Besides these easy requests, the majority of our time was spent trying to explain concepts that I did not realize were even concepts. For example, how would you respond to these?

“Where do I type?”

“I understand that an email is like a mail in the air, but how many days will it take to get there?”

“What is a widget?”

Or my exasperated responses:

“Yes, I swear, a laptop will still work even if it is not plugged in.”

“A mouse is like…a hand for the computer?”

“The articles on NationalGeographic.com and in the magazine are different and the same, but there are more, and sometimes less, and…”

These things come second nature to me and I had a very hard time explaining them.  It took a few hours and a bunch of follow up calls, but she seems to be working well.  She sent me an email before we even got back home and exclaimed, “OH! You already got it!” When I called the next day.

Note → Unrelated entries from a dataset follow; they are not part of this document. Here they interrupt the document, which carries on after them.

Si 10.897 6.569 19.624
O 1.198 7.508 19.732
O 3.716 7.011 19.82
O 2.973 1.04 19.9
O 7.196 3.795 20.1
Si 3.836 5.442 20.119
O 9.995 1.144 20.297
O 0.116 5.134 20.363
O 9.75 7.446 20.372
Si 2.626 10.555 20.422
Si 9.352 9.006 20.543
Si 1.266 4.01 20.595
O 1.03 10.49 20.557
O 5.216 5.299 20.882
O 7.768 9.049 20.923
O 2.626 4.809 20.964
Si 6.459 4.432 21.386
Si 9.441 0.602 21.729
O 7.823 0.531 21.841
O 1 2.929 21.769
O 9.885 9.998 21.771
O 3.289 10.376 21.854
O 7.437 5.424 22.161
Si 7.323 10.002 22.188
O 5.876 3.238 22.293
O 5.74 9.832 22.314
O 10.055 1.547 22.879
Si 4.444 10.538 22.944
Si 0.471 2.29 23.144
O 4.862 1.047 23.319
O 8.828 7.388 23.335
O 9.67 5.001 23.389
Si 8.29 5.86 23.45
Si 5.293 2.561 23.608
O 7.946 9.74 23.675
O 1.364 1.215 23.992
O 3.933 3.279 24.18
O 0.48 3.473 24.235
O 3.888 9.834 24.278
O 0.968 5.993 24.374
Si 8.92 8.636 24.359
Si 10.793 4.889 24.51
O 6.42 2.713 24.774
O 7.518 5.587 24.812
O 10.365 9.099 24.839
O 3.213 7.324 24.92
Si 4.02 8.663 25.362
Si 2.093 6.305 25.488
O 5.603 8.344 25.464
Si 1.15 1.249 25.611
Si 3.448 3.441 25.702
O 8.195 8.157 25.759
O 2.816 4.899 25.945
O 10.194 4.894 26.043
O 10.713 1.776 26.135
O 2.306 2.347 26.235
O 1.503 10.801 26.236
Si 6.306 2.774 26.39
Si 6.786 8.226 26.525
O 4.706 3.049 26.681
In 8.262 5.6 26.701

A periodic cell (Ga19HIn20MgO150Si35Zn20), relaxed in HSE06:
246
Lattice="11 0 0 0 11 0 0 0 26.7144" pbc="T T T"
O 6.944 1.405 0.134
In 8.336 5.695 0.075
In 10.983 9.029 0.086
O 3.51 9.053 0.127
Zn 9.005 1.138 0.215
O 7.209 3.897 0.548
Zn 10.698 3.504 0.623
O 6.701 6.868 0.749
Zn 5.867 0.104 0.942
O 6.797 9.435 0.922
O 9.736 10.543 0.996
Ga 2.53 10.521 1.109
Zn 2.667 7.564 1.236
O 9.756 7.846 1.348
Zn 2.329 2.561 1.742
O 3.963 6.257 1.741
O 4.222 0.008 1.802
O 9.489 2.388 1.761
O 1.46 9.167 1.825
O 0.977 4.058 2.033
O 9.043 5.318 2.074
O 1.628 0.847 2.165
In 8.49 9.224 2.277
Zn 10.546 0.734 2.437
Zn 10.698 6.548 2.364
In 7.88 3.409 2.601
In 5.725 6.649 2.615
O 3.494 3.332 3.004
O 1.487 6.827 2.952
In 2.835 5.255 3.214
O 6.59 1.997 3.395
O 7.455 7.621 3.462
Ga 4.544 10.239 3.471
O 8.903 10.804 3.544
O 6.739 5.056 3.649
Ga 1.651 8.574 3.655
In 0.057 3.6 3.822
Ga 8.482 5.963 3.82
O 3.538 8.732 3.759
O 6.333 10.166 3.801
Zn 4.79 2.372 4.032
O 0.131 1.624 4.222
Zn 1.895 0.81 4.287
Ga 7.337 0.648 4.446
O 9.134 4.045 4.385
O 10.057 6.698 4.416
O 3.849 0.592 4.52
O 4.413 6.229 4.475
O 0.915 9.982 4.635
Zn 10.066 0.08 5.148
O 1.516 4.644 5.07
Zn 6.88 8.651 5.132
Ga 5.735 5.118 5.338
Ga 3.699 7.655 5.538
O 4.56 3.629 5.611
O 1.788 7.75 5.574
O 8.616 1.338 5.654
O 5.027 8.938 6.014
Ga 2.745 3.615 6.097
In 0.222 6.351 6.122
O 6.631 6.691 6.149
O 8.303 9.561 6.098
O 6.166 0.935 6.236
O 2.295 1.817 6.236
In 8.991 3.238 6.402
O 7.041 4.2 6.405
Ga 1.085 9.482 6.483
In 4.342 10.963 6.499
O 10.983 10.976 6.923
O 9.543 5.316 7.088
Zn 6.104 2.692 7.247
O 3.946 6.638 7.167
Zn 7.856 0.398 7.288
O 2.69 9.853 7.282
Ga 0.852 1.51 7.391
O 10.811 3.011 7.425
Ga 7.728 5.772 7.354
O 10.854 8.331 7.449
Zn 5.576 7.693 7.54
Ga 9.035 8.844 7.581
O 2.722 4.068 7.86
O 7.995 2.273 8.159
O 1.022 6.118 8.202
O 8.17 7.427 8.349
Ga 2.885 5.856 8.43
O 4.426 0.535 8.549
Zn 10.916 4.542 8.631
Zn 3.351 2.417 8.74
O 8.36 10.141 8.78
O 5.271 3.026 8.952
O 1.648 1.486 9.06
O 7.201 5.242 9.071
O 5.398 8.697 9.095
In 3.532 9.685 9.203
Ga 0.618 7.83 9.251
O 2.546 7.76 9.62
Ga 8.595 2.756 9.812
Ga 8.646 6.204 9.836
Mg 5.596 4.67 9.975
O 0.467 9.597 10.028
Zn 9.809 10.615 10.021
O 3.732 5.439 10.08
In 5.476 1.352 10.209
O 9.953 1.555 10.184
O 9.497 4.414 10.157
O 10.259 7.108 10.244
In 7.036 8.984 10.279
Ga 0.672 2.093 10.472
O 1.086 3.889 10.803
O 3.688 2.496 10.929
O 7.338 2.215 11.091
O 3.43 10.617 11.058
Ga 3.539 7.14 11.218
O 7.805 7.166 11.194
O 6.099 10.672 11.246
H 3.215 1.831 11.453
Ga 2.837 4.202 11.469
O 8.698 9.776 11.516
In 1.501 10.147 11.74
Zn 10.6 4.749 11.909
O 5.741 4.789 11.924
O 5.172 7.88 11.879
O 1.03 1.201 12.026
In 9.588 7.993 12.272
In 7.595 0.434 12.446
O 2.812 5.855 12.39
O 2.61 8.378 12.355
Zn 6.848 3.459 12.718
In 6.598 6.458 12.79
In 4.322 9.69 12.754
O 10.716 6.379 12.863
O 2.746 3.474 13.233
Zn 1.392 7.109 13.298
O 0.238 9.166 13.307
O 6.215 1.841 13.491
O 10.387 3.497 13.586
O 8.102 4.735 13.558
In 1.079 2.231 13.786
O 8.077 7.628 13.835
O 2.385 10.608 13.802
O 8.944 0.659 13.871
O 5.557 10.505 14.157
In 3.484 5.099 14.255
O 5.258 6.283 14.477
Si 1.105 9.931 14.489
Si 9.207 4.09 14.572
Si 5.609 1.01 14.748
O 0.148 0.119 15.055
O 2.186 6.514 15.132
O 4.165 1.589 15.213
Si 9.517 10.966 15.174
O 8.363 2.997 15.433
Si 8.139 8.113 15.377
O 9.012 9.455 15.378
O 1.703 2.64 15.627
O 4.013 8.293 15.675
O 1.431 8.937 15.714
O 9.889 4.993 15.762
Si 5.285 7.297 15.765
O 6.587 8.211 15.857
O 6.581 1.167 16.044
Si 3.191 2.478 16.119
Si 2.509 7.801 16.072
O 3.925 4.029 16.163
O 9.14 0.741 16.53
Si 7.979 1.85 16.495
O 8.81 7.173 16.483
O 5.089 6.285 17.017
Si 9.418 5.817 17.076
Si 4.674 4.791 17.443
O 3.122 1.962 17.628
O 2.502 7.556 17.651
O 5.949 3.945 17.85
O 8.306 5.032 17.947
O 7.947 2.41 18.007
O 10.571 6.212 18.144
O 0.739 0.795 18.407
Si 7.414 3.83 18.528
O 3.652 4.826 18.665
Si 2.011 1.779 18.774
Si 2.565 7.927 19.218
O 1.397 3.187 19.265
O 9.881 9.78 19.258
O 2.99 9.457 19.481
Si 10.854 0.064 19.565
Si 10.852 6.557 19.708
O 1.129 7.531 19.816
O 2.907 1.086 19.933
O 3.647 7.044 20.009
O 7.345 3.859 20.135
Si 3.79 5.455 20.158
O 9.914 1.139 20.349
O 9.684 7.433 20.428
O 0.109 5.147 20.484
Si 2.565 10.626 20.523
Si 9.295 8.996 20.596
O 0.968 10.545 20.633
Si 1.246 3.999 20.656
O 5.239 5.238 20.761
O 2.634 4.753 21.029
O 7.706 9.058 20.958
Si 6.479 4.438 21.376
Si 9.395 0.591 21.791
O 0.976 2.882 21.792
O 9.826 9.983 21.827
O 7.777 0.536 21.906
O 3.209 10.519 21.97
O 7.338 5.458 22.249
Si 7.254 10.009 22.223
O 5.864 3.233 22.254
O 5.663 9.879 22.309
O 10.038 1.519 22.937
Si 4.415 10.606 23.014
Si 0.454 2.272 23.184
O 4.886 1.093 23.408
O 9.605 4.981 23.413
O 8.798 7.388 23.378
Si 8.243 5.865 23.519
Si 5.303 2.625 23.619
O 7.851 9.717 23.711
O 1.372 1.225 24.032
O 3.946 3.356 24.18
O 0.456 3.481 24.237
O 0.923 6 24.298
Si 8.861 8.644 24.397
O 3.902 9.887 24.352
Si 10.759 4.892 24.511
O 6.449 2.819 24.757
O 3.207 7.342 24.797
O 7.523 5.613 24.91
O 10.295 9.14 24.866
Si 2.049 6.373 25.395
Si 3.995 8.646 25.366
O 5.573 8.3 25.474
Si 1.195 1.275 25.657
Si 3.451 3.52 25.707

I left her with a list of every family member’s email.  I decided to get back at my sister for the years I had to change her diaper and starred her new college email for my Grandma. In addition I made sure to tell her that my sister had tons of extra time now that she was away from home and would love a daily email.  I am sure the rest of the family is now grumbling that my Grandmother has now figured out the ‘forward’ button and the power of puppy picture chain emails.

I felt really good while I gathered up my things and laughed while she watched Youtube videos and decided which subscriptions to add to her Google Reader.  For me, I felt like I had bonded with her, gotten a new perspective on how lucky I am to have my computer and was reminded how funny she is.  I know for Grandma she can better keep in touch with family and friends, plus she gets to read and play games to her heart’s content.

I patted myself on the back for bringing technology to another household in need and hugged Grandma goodbye. She waved and asked as I was walking out the door,

“Oh, I wanted to ask you. If I want to type something up, do you think Office Depot still has typewriters?”